Gilboa and his shopping companion that day, Neil Blumenthal, aren’t disinterested observers: They are co-chief executives and co-founders of Warby Parker, a 17-month-old company that sells eyewear online. Customers test the startup’s retro-style glasses, which go for $95, including prescription lenses, through a mail-order, try-it-at-home program. The frames, and the business model, have attracted a devoted following among young, trendy professionals. “Sometimes if something’s cheap, it’s dumb,” says entrepreneur and designer Andy Spade. “Warby Parker has done it intelligently.” The startup’s success—Warby Parker has sold more than 50,000 pairs of glasses, says it’s profitable, and raised $1.5 million from investors in May—is inspiring competition from more established retailers.

Hip though its frames may be, Warby Parker was started at a bastion of business conservatism, the University of Pennsylvania’s Wharton School. In the fall of 2008, Blumenthal and Gilboa, both then 28, were in the first year of its MBA program, kicking around ideas with classmates Andrew Hunt and Jeffrey Raider. They wondered why glasses—uncomplicated, easily broken, and mass-produced—often cost as much as an iPhone. Blumenthal, who before B-school worked at a nonprofit that gives glasses to people in developing countries, believed he knew why: “The optical industry is an oligopoly. A few companies are making outrageous margins and screwing you and me.”
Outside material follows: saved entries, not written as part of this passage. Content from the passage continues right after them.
DFT results

When Ge3Si2C (#8) (biaxially strained by +2% in the (001) plane) is calculated with HSE06, the theoretical energy band gap is 0.00 eV. We ran TASK on SrPbZn2O2S2 (#156) (under uniaxial strain of +1.2% in the [11-20] direction) and found that its theoretical energy band gap is 3.64 eV. In the lab, AgAlGeSe4 (phase not stated) shows a band gap of 2.02 eV. When AgAlGeSe4 (I-4) is calculated with HSEsol, the theoretical energy band gap is 2.48 eV. When BaGa4O7 (#31) (biaxially strained by -0.5% in the (001) plane) is calculated with PBEsol, the theoretical energy band gap is 2.77 eV.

DFT results

CaLa2Bi3 (space group Immm) by r2SCAN+rVV10 -> Fermi-level density of states 0.73 per eV per atom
| Formula | System | Theory | min. Mg-Mo interatomic distance, d_min [angstrom] | q_Bader(Mg solute) [e] | GB expansion along the plane normal, referenced to the clean GB [angstrom] |
|---|---|---|---|---|---|
| Mg at the symmetric Σ3 (111)[1-10] tilt GB in body-centered cubic Mo | sitting substitutionally on Mo positions, solute excess counted as 1.45 solute atoms per nm² | DFT (r2SCAN) | 2.88 | 1.55 | 0.06 |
First-principles data

ordered AlAs₀.₅Sb₀.₅ (space group No. 8) was studied in HSE06 hybrid DFT, where its N(E) within ~0.4 eV of EF equals 0.241 states/eV per atom.

Al₂AsB₆P₂Sb₅ (space group No. 8) was studied in DFT (PBEsol), where its N(E) within ~0.4 eV of EF equals 0.153 states/eV per atom.

Within DFT (PBEsol), phosphorus replacing selenium (P_{Se}) in ordered In₀.₅Al₀.₅Se (space group No. 140) (1 in every 16 substituted) is found to have a N(E) within ~0.4 eV of EF of 0.196 states/eV per atom.

Within rev-vdW-DF2, Ag substituting for Mg (next to 9 In and 3 Mg) in Mg4In3 (space group P63/m) (1 in 16) is found to have a N(E) within ~0.4 eV of EF of 0.388 states/eV per atom.

Zinc replacing gallium (Zn_{Ga}) in As₃Ga₃Sc₁₀ (space group No. 189) (1 in every 6 substituted) was studied in DFT-LDA, where its N(E) within ~0.4 eV of EF equals 0.834 states/eV per atom.

ClMo₃S₇Zr (space group No. 1) (small pair separation) was studied in rVV10, where its N(E) within ~0.4 eV of EF equals 0.202 states/eV per atom and its E_int of the pair (< 0 for attraction) equals 0.379 eV.

Within HSE06 hybrid DFT, a neutral yttrium interstitial (Yᵢ) in Au₂GaY₃ (space group No. 123) (24-atom host supercell) is found to have a N(E) within ~0.4 eV of EF of 0.440 states/eV per atom.

Ag4CuIn (space group P4/mmm) was studied in HSE06 hybrid DFT, where its N(E) within ~0.4 eV of EF equals 0.255 states/eV per atom.

Palladium replacing nickel (Pd_{Ni}) (next to 8 Fe and 4 Ni) in Fe₃Ni₃Pt (space group No. 107) (1 in every 15 substituted) was studied in GAM, where its N(E) within ~0.4 eV of EF equals 0.988 states/eV per atom, its spin polarisation in the vicinity of the Fermi level equals -65.91 %, its total spin moment ms of the cell equals 54.11 μ_B and its maximum local spin moment equals 2.969 μ_B.

Within DFT (PBEsol), As₂Ga₇N₃Sb₂ (space group No. 1) is found to have a N(E) within ~0.4 eV of EF of 0.115 states/eV per atom and a mixing enthalpy with respect to R3 Ga₇N₃As₄ and R3 Ga₇N₃Sb₄ of 17.10 meV/atom.

Tantalum replacing titanium (Ta_{Ti}) (next to 2 Al and 10 Ti) in AlTi₈ (space group No. 139) (1 in every 24 substituted) was studied in WC, where its N(E) within ~0.4 eV of EF equals 1.353 states/eV per atom.

Within r²SCAN+SOC, cadmium replacing palladium (Cd_{Pd}) (15-fold site) in CaPd₁₂ (space group No. 191) (2.78% Cd doping) is found to have a N(E) within ~0.4 eV of EF of 1.235 states/eV per atom.

Within r²SCAN+SOC, LaPt₂Zn₂ (space group No. 123) is found to have a N(E) within ~0.4 eV of EF of 0.456 states/eV per atom.

Lead replacing indium (Pb_{In}) in InMg₇ (space group No. 225) (1 in every 8 substituted) was studied in HSEsol, where its N(E) within ~0.4 eV of EF equals 0.358 states/eV per atom.

AsTeY₂ (space group No. 12) was studied in r²SCAN+D3(BJ)-ATM+SOC, where its N(E) within ~0.4 eV of EF equals 0.366 states/eV per atom.

Beryllium replacing aluminum (Be_{Al}) in AlMn (space group No. 221) (1 in every 16 substituted) was studied in DFT (PBEsol), where its N(E) within ~0.4 eV of EF equals 0.923 states/eV per atom, its spin polarisation in the vicinity of the Fermi level equals -74.47 %, its total spin moment ms of the cell equals 30.23 μ_B and its maximum local spin moment equals 2.051 μ_B.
Simulation summary

- RuIr3O8 (#71), -2% isotropic strain within the (100) plane: PBEsol volume per atom 10 Å³ per atom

Simulation summary

crystal; functional; remark; Co-C distance to the leaving ligand in the reactant [Å]; total Wiberg-Mayer bond order to the leaving ligand; relaxed force constant of the bond that breaks [N/m]; Bader charge on the leaving ligand in the reactant [e]; electronic dissociation energy to unrelaxed fragments [kJ/mol]
gas-phase reaction CoCl(CO)4 → CoCl(CO)3 + CO; PBE0-D3(BJ); a ground state's spin is unsure; 1.817; 0.60; 190; -0.06; 151
gas-phase reaction CoCp(CO)(SMe2) → CoCp(SMe2) + CO; PBE0-D3(BJ); a ground state's spin is unsure; 1.703; 1.12; 374; -0.30; 161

Within PBEsol, Te-site Bi in copper nickel zinc telluride Cu2NiZnTe4 in I-42m, #121 (1 in 16) is found to have a density of states within about 0.4 eV of the Fermi level of 0.665 states/eV per atom.
Within WC, the (11-20) surface of CaYCu2Ge2 in P-3m1 (4.2 Å film) is found to have a density of states within about 0.2 eV of the Fermi level of 0.568 states/eV per atom.
Within WC, Zr4IrPt7Ag4 intermetallic in C2, #5 (far pair) is found to have a density of states within about 0.4 eV of the Fermi level of 0.379 states/eV per atom.
Within SevenNet-l3i5 (machine-learned potential), a (010) slab of yttrium antimonide Y2Sb in Pnma, #62 (8.6 Å film) is found to have a surface energy of 0.7 J/m².
lanthanum trihydride in P63/mmc, #194 was studied in HSE06, where its calculated band gap equals 1.1 eV. When LaH3 (Fm-3m) is measured, the optical gap is 1.87 eV.
Within HSEsol, a (100) slab of CaBe2Ge2-type SrPd2Sb2 (13.9 Å film) is found to have a work function of 4.2 eV.
Te-site Sb in PuNTe in P4/nmm, #129 (25% Sb) was studied in rVV10+SOC, where its density of states within about 0.4 eV of the Fermi level equals 1.492 states/eV per atom, its net spin moment of the cell equals 14.73 μB, its largest spin moment on one atom equals 3.936 μB and its largest orbital moment on one atom, in size equals 1.729 μB.
A neutral H interstitial defect in zirconium rhodium antimonide ZrRh8Sb2 in Immm, #71 (33-atom cell) was studied in HSE06, where its density of states within about 0.4 eV of the Fermi level equals 0.512 states/eV per atom.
According to r2SCAN, B₂Fe₂Pt(111) (Cmmm) has a work function of 5.07 eV.

At the r²SCAN+rVV10 level, Se₂Ta₃(001) (I4/mmm) shows a work function of 3.78 eV.

At the r2SCAN level, AlOsRu₆Ti₆(010) (C2/m) shows a work function of 4.59 eV.

According to r2SCAN, Pd₅Sr(11-20) (P6/mmm) has a work function of 4.04 eV.

According to r2SCAN, CoGa₂Ru(210) (Fm-3m) has a work function of 4.48 eV.

At the r²SCAN+rVV10 level, In₄SeTe₃(10-1) (P2/c) shows a work function of 4.43 eV.

According to r2SCAN, RuTm₃(021) (Pnma) has a work function of 3.02 eV.

According to r2SCAN, As₄Hf₅(100) (I4/m) has a work function of 3.68 eV.

According to PBEsol, Mg₂Pt₃Ti₂(001) (I4/mmm) has a work function of 2.81 eV.

At the r²SCAN+rVV10 level, C₃In₂Nb₄(0001) (P-3m1) shows a work function of 4.18 eV.

At the r²SCAN+rVV10 level, Ag₂SeTe₂(110) (R-3m) shows a work function of 5.30 eV.

At the r2SCAN level, the (010) surface of Zr2IrAu3 (Amm2) shows a work function of 4.46 eV.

DFT results

formula & symmetry & system & theory & remark & result \\
\hline
TiTaWAl & F-43m & - & SCAN & doubtful: the average over energy may be far from the value at the Fermi level itself, and can even change the other way & density of states within about 0.2 eV of the Fermi energy 0.331 states/eV per atom \\
HgCu$_{2}$GeS$_{2}$Te$_{2}$ & Fmm2 & - & PBEsol+D3(BJ) & - & density of states within about 0.2 eV of the Fermi energy 0.098 states/eV per atom \\
OsGaTl & I4mm & - & WC & - & density of states within about 0.2 eV of the Fermi energy 0.239 states/eV per atom; average electron speed at the Fermi level 4.835 10⁵ m/s \\
Cu$_{2}$ZnY$_{3}$ & P4/mmm & - & r2SCAN+D3(BJ)+SOC & - & density of states within about 0.2 eV of the Fermi energy 0.612 states/eV per atom \\
ScZrY$_{2}$P$_{2}$ & Immm & ε$_{biax}$ = +1.6% in the (001) plane & DFT (PBEsol) & - & density of states within about 0.2 eV of the Fermi energy 1.116 states/eV per atom; total energy per atom referenced to zero strain 6.024 meV/atom; mean in-plane normal stress in the tension-positive convention 2.815 GPa \\
zirconium monosilicide (ZrSi) & Pm$\bar{3}$m & - & LAK & - & density of states within about 0.2 eV of the Fermi energy 1.355 states/eV per atom; average electron speed at the Fermi level 3.287 10⁵ m/s \\
NiCo$_{2}$FeN & P4/mmm & at the lattice parameters of FeCo$_{2}$PdN & r2SCAN meta-GGA & - & density of states within about 0.2 eV of the Fermi energy 0.663 states/eV per atom; spin polarisation of the electronic states near the Fermi level -71.46 %; max. atomic spin moment m$_{s}$ 2.883 μB \\
NiHfSi$_{2}$ & Pmn2$_{1}$ & - & r2SCAN+rVV10 & - & density of states within about 0.2 eV of the Fermi energy 0.253 states/eV per atom \\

PBE gives Be$_2$Mg$_5$B$_{12}$ (R$\bar{3}$m, rhombohedral) a density of 2.59 g/cc, a decomposition energy (negative if stable) of 26 meV/atom, a cohesive energy of the solid of 4.83 eV per atom and an electronic density of states at the Fermi level N(E$_F$) of 0.21 per eV per atom.
r2SCAN gives BaPd2Ag2In (Cmmm) a G of 27 GPa and an elastic modulus (E) of 71 GPa.
DD-r2SCANH with spin-orbit coupling gives CdSr$_2$P$_2$ (Cmc2$_1$, orthorhombic) a DD-r2SCANH minimum direct gap minus fundamental gap of 0.00 eV.
r2SCAN gives BaSi2 (P6/mmm) a volume per atom of 25 Å3/atom. As measured, it has a volume of 26.87 Å³/atom (diffraction).
r2SCAN+U predicts that CrMgRb$_2$F$_6$ (P4/mmm, tetragonal) has a density of 4.22 g/cc and a decomposition energy (negative if stable) of 38 meV/atom.
PBE predicts that Zr$_2$S$_3$ (P6$_3$22, hexagonal) has a density of 4.38 g/cc, a decomposition energy (negative if stable) of 50 meV/atom, a cohesive energy of the solid of 5.92 eV per atom and an electronic density of states at the Fermi level N(E$_F$) of 0.62 per eV per atom. Experiment gives Zr2S3 (cubic) a density of 4.29 g/cm³ (theoretical density).
r2SCAN predicts that FeCuKS$_2$ (Cm, monoclinic) has a density of 3.81 g/cc, a decomposition energy (negative if stable) of 4 meV/atom and a cohesive energy of the solid of 3.89 eV per atom.
r2SCAN+rVV10 predicts that ZrHgTeO$_6$ (P4$_2$nm, tetragonal) has a net spin moment of 0.0 μ_B/atom.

Calculated properties

monoclinic W4Te3SSe4 [#6] by PET-OMAD-S (machine-learned potential) (remark: doubtful: it includes the strain energy of another functional's geometry) -> energy of mixing ΔE_mix (reference states: WSSe and WTeSe, both in space group Pm) -3.172 meV/atom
{"compound": "rhombohedral Li4Ta3NbO12", "space_group": "R3, No. 146", "method": "DFT-r2SCAN", "net magnetic moment [μB/atom]": 0.00}
{"compound": "orthorhombic CoAlGe", "space_group": "Pnma, No. 62", "method": "DFT-r2SCAN", "volume [Å³/atom]": 14.2}
{"compound": "tetragonal Sn3GeS8", "space_group": "P-4, No. 81", "method": "G0W0@r²SCAN", "computed band gap by G0W0 [eV]": 3.36}
{"compound": "monoclinic Ir8Ge7B", "space_group": "Pm, No. 6", "system": "(012) slab", "method": "PET-MAD, on structures that it relaxed and DFT didn't", "remark": "on the Ge3B side of (012), O next to B, H to Ir", "barrier to splitting adsorbed H2O by a learned potential, which relaxed the structures [eV]": 0.11, "transition-state energy for splitting H2O by a learned potential, which relaxed the structures [eV]": -0.34, "energy of H2O's fragments side by side by a learned potential, which relaxed the structures [eV]": -1.63}
{"compound": "K4NaCuO3", "space_group": "Immm", "method": "r²SCAN+rVV10", "shear modulus [GPa]": 14, "Young's modulus [GPa]": 38}
{"compound": "monoclinic LiY2AgTe4", "space_group": "P2/m, No. 10", "method": "DFT-HSE06", "computed least direct gap [eV]": 1.26}
{"compound": "monoclinic Y5TaWO12", "space_group": "C2, No. 5", "method": "DFT-HSE06", "net magnetic moment [μB/atom]": 0.00}
{"compound": "rhombohedral DyOCl", "space_group": "R-3m, No. 166", "method": "DFT-r2SCAN", "formation energy [eV/atom]": -3.48, "lab value": "DyOCl (P4/nmm): formation enthalpy -986.2 kJ/mol (powder, average of published experimental values)"}
{"compound": "tetragonal HfAu2", "space_group": "I4/mmm, No. 139", "system": "(110) slab", "method": "DFT-r2SCAN", "surface energy [J/m2]": 1.20}
{"compound": "LaNb3O9", "space_group": "C2/m", "system": "(201) surface", "method": "DFT-PBEsol", "surface energy [J/m2]": 0.60}
{"compound": "Li2MgBr4", "space_group": "Fmmm", "method": "DD-r²SCANH with spin-orbit coupling", "computed band gap [eV]": 6.81}
{"compound": "orthorhombic Li3Ti3Ta5Co8Si8", "space_group": "Amm2, No. 38", "system": "(011) slab, spin-restricted", "method": "DFT-r2SCAN", "remark": "may be polar", "surface energy [J/m2]": 2.55}
{"compound": "triclinic Ca15Zn4BeO20", "space_group": "P1, No. 1", "method": "r²SCANh", "formation energy [eV/atom]": -2.80}
{"compound": "tetragonal VO(AsO4)·3H2O", "space_group": "P-4, No. 81", "method": "r²SCAN+rVV10", "density [g/cm³]": 2.50, "energy above competing phases [meV/atom]": 25, "cohesive energy [eV/atom]": 4.21}
{"compound": "triclinic Na14Cd3Sb4O20", "space_group": "P1, No. 1", "system": "(100) slab", "method": "DFT-r2SCAN", "surface energy [J/m2]": 0.69}
{"compound": "monoclinic Be2SnSiAs4", "space_group": "Pc, No. 7", "method": "r²SCAN+rVV10", "computed band gap [eV]": 0.66}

With PBE, we obtain for LiAuS$_2$ in P$\bar{1}$ (P-1 order with 46% unlike pairs) an energy per atom referenced to the C2/c atomic arrangement of 63.83 meV/atom.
{"formula": "YSc4InN6", "sg": "Pm, No. 6", "xc": "DFT-HSE06", "computed band gap [eV]": 1.57}
{"formula": "Ga3AlN3As", "sg": "Pm, No. 6", "xc": "DFT (LDA)", "density of states within about 0.4 eV of the Fermi level [states/eV per atom]": 0.059}
{"formula": "TaVPt2Al2", "sg": "P-4m2, No. 115", "xc": "DFT-HSE06", "computed band gap [eV]": 0.72}
{"formula": "ScInN2", "sg": "P3m1", "case": "at 8 GPa", "xc": "DFT-r2SCAN", "volume [Å³ per atom]": 14.2}
{"formula": "Hf2Zr4Ga3N3", "sg": "P1, No. 1", "xc": "PET-OMAD-S (machine-learned potential)", "bulk modulus [GPa]": 141}
{"formula": "CuAuCdGeS3Te", "sg": "P1, No. 1", "xc": "PET-OMat-S (machine-learned potential)", "volume [Å³ per atom]": 23.8}
{"formula": "MgYAlSn2", "sg": "P3m1, No. 156", "case": "constrained to the MgYAlGe2 lattice", "xc": "DFT-r2SCAN", "lowest optical phonon at the zone centre (negative if imaginary) [cm⁻¹]": 103.9}
{"formula": "yavapaiite-type BaGeP2O8", "xc": "DFT-r2SCAN", "computed band gap [eV]": 5.32}
{"formula": "BaPdO3", "sg": "P6322", "xc": "DFT-HSE06", "remark": "doubtful: it includes the strain energy of another functional's geometry", "formation energy [eV per atom]": -1.43}
{"formula": "Hf2TaVS4Se4", "sg": "C2/m", "xc": "optB86b-vdW", "remark": "doubtful: it includes the strain energy of another functional's geometry", "energy of mixing from HfTaS2Se2 and HfVS2Se2 in the P2/m structure [meV/atom]": -7.450}
{"formula": "HfRhCuSi2", "sg": "I-4m2, No. 119", "xc": "DFT-PBEsol", "computed band gap [eV]": 0.00}
{"formula": "Al2NP", "sg": "P-4m2, No. 115", "xc": "PET-OMAD-S (machine-learned potential)", "volume [Å³ per atom]": 14.8}
{"formula": "CsAlSe3", "sg": "Cc", "xc": "LAK", "computed band gap [eV]": 2.37}
{"formula": "TaPtGa", "sg": "F-43m, No. 216", "xc": "SCAN", "remark": "doubtful", "hole mass (harmonic mean over directions) [m_e]": 0.482}
{"formula": "2H-tin(IV) sulfide", "sg": "P-3m1, No. 164", "case": "biaxially strained by +0.8% in the (10-10) plane", "xc": "HSE06+D3", "remark": "without LO-TO splitting", "highest zone-center phonon frequency [cm⁻¹]": 352, "experiment": "unstrained SnS2 (P-3m1): highest zone-centre phonon = 339 cm⁻¹ (single crystal, room-temperature far-infrared reflectivity)"}
{"formula": "FrLuS2", "sg": "P63/mmc", "case": "on the lattice of FrLuSe2", "xc": "DFT-PBEsol", "lowest optical phonon at the zone centre (negative if imaginary) [cm⁻¹]": 26.28, "mean electronic relative permittivity": 5.307, "long-wavelength refractive index (mean over directions)": 2.304, "birefringence (extraordinary less ordinary index)": -0.083}
{"formula": "TaMoN2", "sg": "Pmm2", "xc": "DFT-PBEsol", "bulk modulus [GPa]": 366}
{"formula": "B3As2Sb", "sg": "I-4m2", "case": "+6.75% shear strain between [001] and [110]", "xc": "DFT-HSE06", "computed smallest direct gap [eV]": 1.364}
{"formula": "CsTlCu2Br2Cl2", "sg": "C2, No. 5", "xc": "r²SCAN+SOC", "volume [Å³ per atom]": 32.9}
{"formula": "Au2CuAl", "sg": "Cmmm, No. 65", "xc": "DFT (LDA)", "remark": "doubtful: it includes the strain energy of another functional's geometry", "formation energy [eV per atom]": -0.28}
{"formula": "Ag2ZnO2", "sg": "Ibam, No. 72", "xc": "DFT-r2SCAN", "volume [Å³ per atom]": 17.6}
{"formula": "lithium iodate (LiIO3)", "sg": "Pmn21, No. 31", "xc": "DFT-PBEsol", "lowest optical phonon at the zone centre (negative if imaginary) [cm⁻¹]": 71.15, "mean electronic relative permittivity": 3.771, "onset of strong absorption (10 per μm) [eV]": 3.474, "reflectance at 589 nm [%]": 14.44, "refractive index at 589 nm": 2.226, "extinction coefficient at 589 nm": 0.000, "experiment": "LiIO3 (P63): electronic permittivity = 3.06 (along c, measured optical dielectric tensor); LiIO3 (hexagonal, P63): refractive index = 1.883 (at 633 nm)"}
{"formula": "SrMn2Bi2", "sg": "P-3m1, No. 164", "case": "constrained to the CaMn2Bi2 lattice", "xc": "DFT-HSE06", "computed band gap [eV]": 0.00}
{"formula": "W2Ir3Zn", "sg": "P4/mmm", "xc": "DFT-PBEsol", "formation energy [eV per atom]": -0.30}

A quick primer, then, on the $16 billion optical industry: Luxottica, based in Milan, is one of the heavyweights in question. It owns LensCrafters, Pearle Vision, Sunglass Hut, and the optical shops in Target and Sears; it owns Ray-Ban, Oakley, and Oliver Peoples; it manufactures, under license, eyewear for more than 20 top brands, including Chanel, Burberry, Prada, and Stella McCartney. “They’ve created the illusion of choice,” says Gilboa. And inadvertently they’ve created an opening for an indie anti-brand brand such as Warby Parker. Luxottica declined to comment.

By early spring of 2009 the four founders had a look in mind. They call it modern vintage, a bold, often boxy style that was already popular in hipster neighborhoods. It took them months to christen the new business, however. They found the names Warby and Parker in some unpublished writings of Jack Kerouac that the New York Public Library discovered that summer. Meanwhile, they’d started designing and testing frames on fellow students. They eventually came up with 27 styles and now have 50. “It’s great to start a business in business school,” says Gilboa. “We had 820 classmates who were our target consumer category, who came from all over the world.”

Warby Parker uses the same materials and the same Chinese factories as Luxottica. It can sell its glasses for less because it doesn’t have to pay licensing fees, which can be as much as 15 percent of the $100 wholesale cost of a pair of glasses. Warby Parker doesn’t have to deal with retailers, either, whose markups can double or triple prices, it says. And at least for now, the founders are content with lower margins.

Since graduating in 2010, Gilboa and Blumenthal have been running the company from a Manhattan office so small that many staffers squeeze around a single conference table. The other two founders sit on Warby’s board of directors. Over the past several months the company’s staff has nearly tripled in size, to 40 employees, and they are about to move to a more comfortable setup in SoHo. Blumenthal, cheery and earnest, doesn’t need glasses but wears Warby’s Huxley frames on occasion. He’s in charge of design, communications, and customer service. Gilboa used to sport $500 frames from Prada; now he wears the Japhy, a design described on the site as being for the “contemporary intellectual.” He oversees operations.